Formation and Destabilization of the Particle Band on the Fluid-Fluid Interface

An inclusion of particles in a Newtonian liquid can fundamentally change the interfacial dynamics and even cause interfacial instabilities. For instance, viscous fingering can arise even in the absence of the destabilizing viscosity ratio between invading and defending phases, when particles are added to the viscous invading fluid inside a Hele-Shaw cell.

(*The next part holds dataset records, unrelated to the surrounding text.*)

Simulation summary

Calculations on Ca2Bi3 [Immm, No. 71] with PET-OMat-S (machine-learned potential) yield a volume of 33.1 Å^3/atom.

Calculations on BeHg2Cd2S5 [Imm2, No. 44] with DFT-PBEsol (remark: without LO-TO splitting) yield an ω_max(Γ) of 493 cm⁻¹.

Calculations on Al7N2P4As [R3m, No. 160] with PET-OMat-S (machine-learned potential) yield a ΔH_f of -0.56 eV atom⁻¹.

With DFT-HSE06, we obtain for full-Heusler NbFe2Al [Fm-3m] (+1% biaxial strain in the (110) plane) a volume of 12.7 Å^3/atom.

Calculations on Fr2Au6Se3S [Cm, No. 8] with DFT-PBEsol yield a bulk elastic modulus of 12 GPa.

With DFT (LDA), we obtain for Ag3Al2GaSe6 [C2, No. 5] a volume of 23.5 Å^3/atom.

Calculations on GaAl3Sb4 [Amm2, No. 38] with r²SCAN0 yield a calculated bandgap of 1.96 eV.

Calculations on TaTiMo4 [P-3m1, No. 164] with GAM yield a volume of 16.1 Å^3/atom.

DFT results

Q: What does RPBE//rev-vdW-DF2 give for the reaction MoF6* + SiH3* → MoF5* + SiH3F* on Si-terminated tetragonal MoSi2(112) (remark: this method puts whole depositions too far uphill)?
A: The ΔrE for separately adsorbed species is 0.28 eV.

First-principles data

formula & space group & functional & remark & cell volume per atom [Å^3/atom] & measured \\
\hline
Zn3Sn5O8 & P4mm, No. 99 & rVV10 & - & 17.4 & - \\
Nb6FePd & Pm-3, No. 200 & DFT-r2SCAN & - & 16.7 & - \\
CrCoPt2 & I4/mmm, No. 139 & DFT-r2SCAN & not the ground state & 13.8 & CrCoPt2 (P4/mmm): volume = 13.66 Å³/atom (diffraction) \\
Ta2Mo4BC3 & Amm2, No. 38 & TM & - & 11.5 & - \\
B2 PdAl & - & PET-OMAD-S (machine-learned potential) & - & 14.1 & - \\
SnCdSSe & Pmmn, No. 59 & DFT-PBEsol & - & 23.1 & - \\
CsBC2F8 & P21/m, No. 11 & DFT-r2SCAN & - & 14.7 & volume = 15.45 Å³/atom (diffraction) \\
MgCo3Al2 & P4/mmm & PET-OMat-S (machine-learned potential) & - & 12.3 & - \\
{"compound": "Fm-3m CeO2(110) on P-4m2 Ga2AsP(100) [zincblende (110)]", "method": "r²SCAN+rVV10 with HSE06 band edges", "valence band lineup (CeO2 measured from Ga2AsP) [eV]": -2.62, "conduction band lineup (CeO2 measured from Ga2AsP) [eV]": -0.90}
{"compound": "tetragonal CuGaS2 (110)/tetragonal Si3Ge (112) [diamond structure (110)] junction", "method": "r²SCAN+rVV10 with HSE06 band edges", "remark": "not checked against measurements", "valence band lineup (CuGaS2 measured from Si3Ge) [eV]": -0.91, "conduction band lineup (CuGaS2 measured from Si3Ge) [eV]": 0.45}
{"compound": "orthorhombic NaAlF4 (010)/Ruddlesden-Popper Ca3Ti2O7 (100) junction", "method": "r²SCAN+rVV10 with HSE06 band edges", "valence band lineup (NaAlF4 measured from Ca3Ti2O7) [eV]": -4.56, "conduction band lineup (NaAlF4 measured from Ca3Ti2O7) [eV]": 0.70}
{"compound": "tetragonal Sr3Ti2O7 (001)/tetragonal Si3Ge (110) [diamond structure (100)] junction", "method": "r²SCAN+rVV10 with HSE06 band edges", "valence band lineup (Sr3Ti2O7 measured from Si3Ge) [eV]": -3.37, "conduction band lineup (Sr3Ti2O7 measured from Si3Ge) [eV]": -0.74}
{"compound": "P4/nmm LaCuOS(001) on Pnma AlO2H(100)", "method": "r²SCAN+rVV10 with HSE06 band edges", "valence band lineup (LaCuOS measured from AlO2H) [eV]": 3.51, "conduction band lineup (LaCuOS measured from AlO2H) [eV]": -1.48}
{"compound": "cubic GaSb (110)/tetragonal InGaSb2 (112) [zincblende (110)] junction, fit 2", "method": "r²SCAN+rVV10", "remark": "not checked against measurements", "valence band lineup (GaSb measured from InGaSb2) [eV]": -0.07, "conduction band lineup (GaSb measured from InGaSb2) [eV]": 0.37}
{"compound": "cubic SiGe (110)/tetragonal InGaP2 (100) [zincblende (110)] junction", "method": "r²SCAN+rVV10 with HSE06 band edges", "remark": "not checked against measurements", "valence band lineup (SiGe measured from InGaP2) [eV]": 0.59, "conduction band lineup (SiGe measured from InGaP2) [eV]": -0.18}
{"compound": "orthorhombic Ba2ZnSb2 (010)/tetragonal Rb2CaH4 (001) junction", "method": "r²SCAN+rVV10 with HSE06 band edges", "valence band lineup (Ba2ZnSb2 measured from Rb2CaH4) [eV]": 2.57, "conduction band lineup (Ba2ZnSb2 measured from Rb2CaH4) [eV]": -1.25}
{"compound": "P-3m1 Pr2O3(0001) on Fm-3m Mg2Ge(111)", "method": "r²SCAN+rVV10 with HSE06 band edges", "remark": "4f levels left out", "valence band lineup (Pr2O3 measured from Mg2Ge) [eV]": -3.50, "conduction band lineup (Pr2O3 measured from Mg2Ge) [eV]": 1.28}
{"compound": "F-43m GaP(100) on P-4m2 Ga2AsP(001) [zincblende (100)], fit 4", "method": "r²SCAN+rVV10 with dielectric-dependent hybrid r²SCAN band edges", "remark": "not checked against measurements", "valence band lineup (GaP measured from Ga2AsP) [eV]": -0.32, "conduction band lineup (GaP measured from Ga2AsP) [eV]": 0.14}
{"compound": "F-43m BeSe(110) on Pnma InSbS3(001)", "method": "r²SCAN+rVV10 with HSE06 band edges", "valence band lineup (BeSe measured from InSbS3) [eV]": 0.19, "conduction band lineup (BeSe measured from InSbS3) [eV]": 1.38}
{"compound": "orthorhombic SrCaSn (101)/tetragonal Ca4Sb2O (001) junction", "method": "r²SCAN+rVV10 with HSE06 band edges", "valence band lineup (SrCaSn measured from Ca4Sb2O) [eV]": 0.50, "conduction band lineup (SrCaSn measured from Ca4Sb2O) [eV]": -0.25}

In the same flow configuration, the formation and breakup of a dense particle band are observed on the interface, only when the particle diameter $d$ becomes comparable to the channel gap thickness $h$. We experimentally characterize the evolution of the fluid-fluid interface in this new physical regime and propose a simple model for the particle band that successfully captures the fingering onset as a function of the particle concentration and $h/d$.

Figure 1

(a) The sequence of images shows the particles “chasing” and “catching up” to the fluid-fluid interface when the pure oil is injected ahead of the particle-oil mixture; the dotted line indicates the location of the liquid-air interface. (b) Schematic of the experimental setup [45]: suspension is injected into the Hele-Shaw cell from the center, and experiments are recorded with the camera from above. (c) An analytical expression for the velocity ratio $\beta$ as a function of $h/d$ is plotted with experimental data for different values of ${\varphi }_0$ and $h/d$; the inset shows the schematic of a single particle moving with ${\overline{u}}^p$ at the channel centerline.

Figure 2

(a) Fingering phenomena depend on the initial particle volume fraction, ${\varphi }_0$, at given $h/d=3.5$: At small ${\varphi }_0$, the distribution of suspension remains uniform (no fingering regime); interfacial deformations are first observed at ${\varphi }_0=0.12$ (weak fingering) and become more pronounced as ${\varphi }_0$ increases in the band fingering regime. The black arrows in the pure oil case indicate the flow direction. (b) Schematic of the particle band of width $w(t)$ and the concentration ${\varphi }_b\approx 0.5$, and the upstream regime in which the particle concentration is given by ${\overline{\varphi }}_{\text{up}}={\varphi }_0/\beta$.

Figure 3

(a) The plot of the interfacial deviation from a circle $\mathrm{\Lambda }$ over dimensionless time $tQ/(\pi R_0^{2}h)$, where $R_0=10\mathrm{cm}$. Two rows of time-sequential images correspond to $h/d=3.5$ (top) and 8.2 (bottom), respectively, while all other experimental values remain the same (i.e., ${\varphi }_0=0.3$). The peak in $\mathrm{\Lambda }$ (circle) is only observed for the large particle case and coincides with the moment at which the particle band breaks. For $h/d=8.2$, particles gradually accumulate on the interface, which leads to weak fingering; the value of $\mathrm{\Lambda }$ (triangle) is much lower than the large particle counterpart. (b) Schematic illustrating the sequence of events that lead to fingering: the jump in particle concentration between the displacing suspension and particle band leads to miscible fingering, resulting in the band break-up and pronounced fingers.

Figure 4

(a) The experimental data of the change in the particle band volume $\mathrm{\Delta }{V}_b$ are shown to follow Eq. (2). (b) The inverse of the wave number $n^{-1}$ linearly scales with the ratio of the critical band width to the critical radius $w_f/R_f$. The inset consists of the plot of $n$ versus $X\equiv 1-\sqrt{[1-(R_i/R_f{)}^2](1-\zeta )}$, where $\zeta \equiv ({\varphi }_0/{\varphi }_b)(1-{\beta }^{-1})$ (symbols listed in the Supplemental Material [47]).

Figure 5

All experimental runs are organized into a phase diagram that shows the dependence of fingering instability on ${\varphi }_0$ and $h/d$: no fingering (square), weak fingering (triangle), and band fingering (circle). The function of $\mathrm{\Pi }=0.63$ correctly captures the transition between weak and band fingering, especially in the limit of $h/d\sim 1$.